Even though it is smaller, it has the 97% accruacy of the normal BERT model.
How to do the distillation in Information Retrieval?
First, we need to train the Teacher normally, using triplets (q, p+ and p-).
Then, the teacher scored are calculated for all passages and all queries (do that once and store it somewhere)
In the end, we train the Student model by using Teacher’s stored inference scores. The loss of the student is a difference between student’s output and teacher’s score.
What are some of the loss-es in the knowledge distillation?
Margin-MSE Loss:
We don’t care about the exact result, we don’t want the student to retrieve the same as teacher, but the margin between relevant and non-relevant documents should be similar.
L(Q, P+, P-) = MSE(Ms(Q,P+) - Ms(Q, P-,), Mt(Q,P+) - Mt(Q, P-,))
This loss is model-agnostic: model architecture doesn’t matter=teacher and student models can be very different, we can precompute the teacher scores once
KL-divergance (Kullback-Leiber): does not compare the results, but it compares the distributions. At the end, we can use softmax to get the probability distribution for all documents (given a query) and we want student distribution to be as close as possible to the teacher distribution.
Why dense retrieval models struggle on zero-shot?

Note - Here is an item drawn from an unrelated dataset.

the same search were set against experiments, mostly for small molecules on silicon and metals, r²SCAN+rVV10's energy from the gas was off by 0.38 eV on average (76% of their mean size), and too low in 18. Against seven measured activation energies of eliminations from silanes, halodisilanes and germanes in the gas, r²SCAN+rVV10 with zero-point terms was off by 0.18 eV on average (8%), and missed our mark on the changes between like reactions (0.28 eV off, or about 100% of their mean size). On those molecules ωB97M-V (7%) and CCSD(T) (5%) met our marks. The highest step of one atom's removal didn't predict the measured activation energies of eight whole etches of Si and SiO₂, and missed our mark. Four of those, all by halogens or their atoms, had a stage for which no path to a stable product was found, and the other four were off by 1.0 eV on average (about 80%). RPBE has no dispersion term, so can put a state that dispersion binds, as it does a large adsorbed molecule, far too high. The methods' agreement is therefore also counted without it."}, {"for": ["Cl₂", "HF", "H₂", "H₂O", "NH₃"], "about": "Plane-wave PAW DFT on slabs in the DFT code, with no zero-point terms. A learned potential proposed the structures, r²SCAN+rVV10 converged them, and any other method is a single point on those. Where 19 saddles from the same search were set against experiments, mostly for small molecules on silicon and metals, r²SCAN+rVV10's energy from the gas was off by 0.38 eV on average (76% of their mean size), and too low in 18. Against seven measured activation energies of eliminations from silanes, halodisilanes and germanes in the gas, r²SCAN+rVV10 with zero-point terms was off by 0.18 eV on average (8%), and missed our mark on the changes between like reactions (0.28 eV off, or about 100% of their mean size). On those molecules ωB97M-V (7%) and CCSD(T) (5%) met our marks. The highest step of one atom's removal didn't predict the measured activation energies of eight whole etches of Si and SiO₂, and missed our mark. Four of those, all by halogens or their atoms, had a stage for which no path to a stable product was found, and the other four were off by 1.0 eV on average (about 80%). RPBE has no dispersion term, so can put a state that dispersion binds, as it does a large adsorbed molecule, far too high. The methods' agreement is therefore also counted without it. A value “on a cluster” is a hybrid's on the slab, corrected to the named method on a cluster that is cut from it, and so isn't independent of that hybrid's."}], "members": [{"member": "Br₂", "note": "No path was found. A search for the etchant's first reaction there has a record of its own."}, {"member": "Cl₂", "note": "Its own record lists a doubt.", "r²SCAN+rVV10": 0.46, "HSE06-D3(BJ)": 0.67, "rev-vdW-DF2": 0.38, "RPBE": 0.75}, {"member": "F₂", "note": "No path was found. A search for the etchant's first reaction there has a record of its own."}, {"member": "HBr", "note": "No path was found."}, {"member": "HCl", "note": "No path was found."}, {"member": "HF", "note": "Its own record lists a doubt.", "r²SCAN+rVV10": 1.64, "CCSD(T) on a cluster": 1.98, "HSE06-D3(BJ)": 1.83, "rev-vdW-DF2": 1.53, "RPBE": 1.75, "ωB97M-V": 1.85}, {"member": "H₂", "note": "Its own record lists a doubt.", "r²SCAN+rVV10": 2.55, "CCSD(T) on a cluster": 2.95, "HSE06-D3(BJ)": 2.63, "rev-vdW-DF2": 2.5, "RPBE": 2.66, "ωB97M-V": 2.88}, {"member": "H₂O", "note": "Its own record lists a doubt.", "r²SCAN+rVV10": 1.57, "CCSD(T) on a cluster": 1.81, "HSE06-D3(BJ)": 1.59, "rev-vdW-DF2": 1.5, "RPBE": 1.71, "ωB97M-V": 1.72}, {"member": "H₂O₂", "note": "No path was found. A search for the etchant's first reaction there has a record of its own."}, {"member": "NH₃", "note": "Its own record lists a doubt.", "r²SCAN+rVV10": 1.47, "CCSD(T) on a cluster": 1.7, "HSE06-D3(BJ)": 1.51, "rev-vdW-DF2": 1.41, "RPBE": 1.65, "ωB97M-V": 1.65}], "agreement": {"margin": 0.03, "all methods but RPBE and CCSD(T) on a cluster": {"on_each_member's_sign": {"agree": 5, "disagree": 0}, "on_each_pair's_order": {"agree": 9, "disagree": 0, "too_close_to_tell": 1}}, "all methods": {"on_each_member's_sign": {"agree": 5, "disagree": 0}, "on_each_pair's_order": {"agree": 9, "disagree": 0, "too_close_to_tell": 1}}, "HSE06-D3(BJ) against r²SCAN+rVV10": {"on_each_member's_sign": {"agree": 5, "disagree": 0}, "on_each_pair's_order": {"agree": 10, "disagree": 0}, "mean_difference": 0.108, "mean_absolute_difference_as_percent_of_the_mean_size": 7.0, "mean_absolute_difference_in_changes_between_members_as_percent_of_their_mean_size": 12.2}, "rev-vdW-DF2 against r²SCAN+rVV10": {"on_each_member's_sign": {"agree": 5, "disagree": 0}, "on_each_pair's_order": {"agree": 9, "disagree": 0, "too_close_to_tell": 1}, "mean_difference": -0.074, "mean_absolute_difference_as_percent_of_the_mean_size": 4.8, "mean_absolute_difference_in_changes_between_members_as_percent_of_their_mean_size": 3.2}, "ωB97M-V against r²SCAN+rVV10": {"on_each_member's_sign": {"agree": 4, "disagree": 0}, "on_each_pair's_order": {"agree": 6, "disagree": 0}, "mean_difference": 0.218, "mean_absolute_difference_as_percent_of_the_mean_size": 12.0, "mean_absolute_difference_in_changes_between_members_as_percent_of_their_mean_size": 17.2}, "RPBE against r²SCAN+rVV10": {"on_each_member's_sign": {"agree": 5, "disagree": 0}, "on_each_pair's_order": {"agree": 10, "disagree": 0}, "mean_difference": 0.166, "mean_absolute_difference_as_percent_of_the_mean_size": 10.8, "mean_absolute_difference_in_changes_between_members_as_percent_of_their_mean_size": 9.9}, "CCSD(T) on a cluster against r²SCAN+rVV10": {"on_each_member's_sign": {"agree": 4, "disagree": 0}, "on_each_pair's_order": {"agree": 6, "disagree": 0}, "mean_difference": 0.303, "mean_absolute_difference_as_percent_of_the_mean_size": 16.7, "mean_absolute_difference_in_changes_between_members_as_percent_of_their_mean_size": 18.4}}}, {"quantity": "the saddle's energy from the gas, in eV", "methods_and_checks": [{"for": ["Br₂", "F₂", "HBr", "HCl", "H₂O₂"], "about": "Plane-wave PAW DFT on slabs in the DFT code, with no zero-point terms. A learned potential proposed the structures, r²SCAN+rVV10 converged them, and any other method is a single point on those. Where 19 saddles from the same search were set against experiments, mostly for small molecules on silicon and metals, r²SCAN+rVV10's energy from the gas was off by 0.38 eV on average (76% of their mean size), and too low in 18. Against seven measured activation energies of eliminations from silanes, halodisilanes and germanes in the gas, r²SCAN+rVV10 with zero-point terms was off by 0.18 eV on average (8%), and missed our mark on the changes between like reactions (0.28 eV off, or about 100% of their mean size). On those molecules ωB97M-V (7%) and CCSD(T) (5%) met our marks. The highest step of one atom's removal didn't predict the measured activation energies of eight whole etches of Si and SiO₂, and missed our mark. Four of those, all by halogens or their atoms, had a stage for which no path to a stable product was found, and the other four were off by 1.0 eV on average (about 80%). RPBE has no dispersion term, so can put a state that dispersion binds, as it does a large adsorbed molecule, far too high. The methods' agreement is therefore also counted without it."}, {"for": ["Cl₂", "HF", "H₂", "H₂O", "NH₃"], "about": "Plane-wave PAW DFT on slabs in the DFT code, with no zero-point terms. A learned potential proposed the structures, r²SCAN+rVV10 converged them, and any other method is a single point on those. Where 19 saddles from the same search were set against experiments, mostly for small molecules on silicon and metals, r²SCAN+rVV10's energy from the gas was off by 0.38 eV on average (76% of their mean size), and too low in 18. Against seven measured activation energies of eliminations from silanes, halodisilanes and germanes in the gas, r²SCAN+rVV10 with zero-point terms was off by 0.18 eV on average (8%), and missed our mark on the changes between like reactions (0.28 eV off, or about 100% of their mean size). On 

1.27, "bond_order": 0.36}]}, {"point": "intermediate 2", "what": "an adduct", "molecules": "Si₂H₉NO₅ + 3 H₂O", "free_energy_at_25_C_kJ_per_mol": {"ωB97M-V": 86.7, "PBE0-D3(BJ)": 86.4, "r²SCAN-D4": 79.9, "LC-ωPBE-D3(BJ)": 88.5, "ωB97M-V in C-PCM": 87.4}, "energy_without_thermal_terms_by_ωB97M-V_kJ_per_mol": 16.1, "centre": "Si2", "centre's_charge": 1.87, "centre's_neighbours": [{"atoms": "Si2–O5", "group": "OH(Si), which leaves", "length_ang": 1.9, "bond_order": 0.39, "charge": -0.85, "hydrogen_bonds_accepted": 0}, {"atoms": "Si2–O1", "group": "OH", "length_ang": 1.667, "bond_order": 0.71, "charge": -0.9, "hydrogen_bonds_accepted": 1, "angle_from_the_leaving_atom": 88}, {"atoms": "Si2–O3", "group": "OH", "length_ang": 1.68, "bond_order": 0.68, "charge": -0.88, "hydrogen_bonds_accepted": 1, "angle_from_the_leaving_atom": 87}, {"atoms": "Si2–O4", "group": "OH", "length_ang": 1.667, "bond_order": 0.7, "charge": -0.9, "hydrogen_bonds_accepted": 0, "angle_from_the_leaving_atom": 83}, {"atoms": "Si2–O7", "group": "O(N)", "length_ang": 1.764, "bond_order": 0.57, "charge": -0.69, "hydrogen_bonds_accepted": 0, "angle_from_the_leaving_atom": 175}]}, {"point": "saddle 3", "what": "Between the two ends of its descents, Si2–O5 breaks.", "unstable_mode_per_cm": "122i", "that_mode_mostly_changes": ["Si2–O5"], "free_energy_at_25_C_kJ_per_mol": {"ωB97M-V": 80.2, "PBE0-D3(BJ)": 85.8, "r²SCAN-D4": 77.3, "LC-ωPBE-D3(BJ)": 86.3, "ωB97M-V in C-PCM": 84.9}, "energy_without_thermal_terms_by_ωB97M-V_kJ_per_mol": 14.7, "note": "By ωB97M-V, with the thermal terms, it lies under a neighbouring minimum, and so is no barrier from that side.", "centre": "Si2", "centre's_charge": 1.9, "centre's_neighbours": [{"atoms": "Si2–O5", "group": "OH(Si), which leaves", "length_ang": 2.223, "bond_order": 0.22, "charge": -0.87, "hydrogen_bonds_accepted": 0}, {"atoms": "Si2–O1", "group": "OH", "length_ang": 1.664, "bond_order": 0.7, "charge": -0.88, "hydrogen_bonds_accepted": 1, "angle_from_the_leaving_atom": 81}, {"atoms": "Si2–O3", "group": "OH", "length_ang": 1.644, "bond_order": 0.75, "charge": -0.9,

We want good zero-shot performance for these models, so people can just plug them in and they work. This doesn’t sually work because:
- Quirks: training data might be very specific, or some attributes specific to this dataset
- Pool bias: Many collections are biased towards BM25 metric. When giving annotators the documents, you usually filter using BM25 to get top 1000 documents first. This introduces bias
- Generalization: models don’t generalize to to different queries, other than the ones from the training (overfitting)